During the Iberian Union of Portugal and Spain, the island was frequently attacked by British and French pirates between 1589 and 1597. Raiding parties from the Count of Cumberland (Sr. Walter Raleigh) and Count of Essex attacked the defenseless populations between 1589 and 1597. These privateers robbed the inhabitants and burned what they left behind. The Faialese people, to protect themselves, built a large number of fortresses; in the 18th century there were more than 20. The Cabeço Gordo Volcano erupted in 1672, leading to emigration to Brazil, but the economy was not significantly damaged.
the "Polar Star" at the Horta dock
In intervening years Horta became a stopover for Jesuit missionaries traveling to and from Brasil and Asia. The Jesuits constructed a college in Horta, as did the Carmelites and Franciscan Orders. The explorer James Cook also reached the islands before initiating his Pacific voyages of discovery, during the 1700s.

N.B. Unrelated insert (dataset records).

Relaxed structures: MoCo3

In MoCo3, one Co atom in 18 was replaced by V, Nb or W. All runs used one cell of 24 atoms, in which the atoms and the lattice relaxed.

V substituting for Co in MoCo3 (P63/mmc), 1 in 18, spin-polarized, relaxed in r2SCAN:
24
Lattice="-2.5425 4.3932 4.1113 -2.5425 -4.3932 4.1113 5.0858 0 4.1118" pbc="T T T"
Co -1.251 -0.719 3.073
Co 1.248 -0.732 3.066
Co 0.004 1.419 3.093
Co -1.312 -3.686 5.136
Mo -2.58 -1.478 5.144
Mo 2.581 -1.478 5.134
V 0 -1.358 5.139
Co 3.848 0.72 5.138
Co -1.27 0.758 5.137
Co 1.271 0.758 5.142
Mo 0 2.94 5.139
Co -2.555 2.976 5.142
Mo 0.004 -2.962 7.218
Co 2.543 -2.956 7.195
Co -3.85 -0.728 7.203
Co -1.247 -0.732 7.213
Co 1.252 -0.719 7.205
Mo -2.545 1.431 7.172
Co -0.004 1.419 7.186
Mo 2.543 1.451 7.195
Co 1.308 3.665 7.187
Co 0.013 -1.417 9.247
Co -1.23 0.707 9.254
Co 1.239 0.72 9.252

V substituting for Co in MoCo3 (P63/mmc), 1 in 18, spin-polarized, relaxed in PBEsol:
24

In 1876 work started on the construction of a dock in the protected harbor of Horta. As time progressed, Faial's importance expanded through this dock, as a waypoint to trans-Atlantic traffic. Charles William Dabney, the American entrepreneur was responsible for the growth of the industry of the islands with whaling, wine and orange exports predominating. A philanthropic figure, Dabney was responsible for cultivating the economy of the island and supporting its population, aid to agriculture and generating markets abroad for their goods. The growth of industry and trans-Atlantic sail traffic also expanded Horta's importance, as a safe harbor and coal storage base. In 1919, the first airplane to cross the Atlantic stopped at Horta. Horta's exceptional situation also led to Pan American establishing a Clipper base there. Similarly, British, American, French, German and Italian intercontinental submarine cable stations were based in Horta. During World War 2, Horta was also an important naval base, giving shelter to Allied fleets that took part in the Normandy invasion.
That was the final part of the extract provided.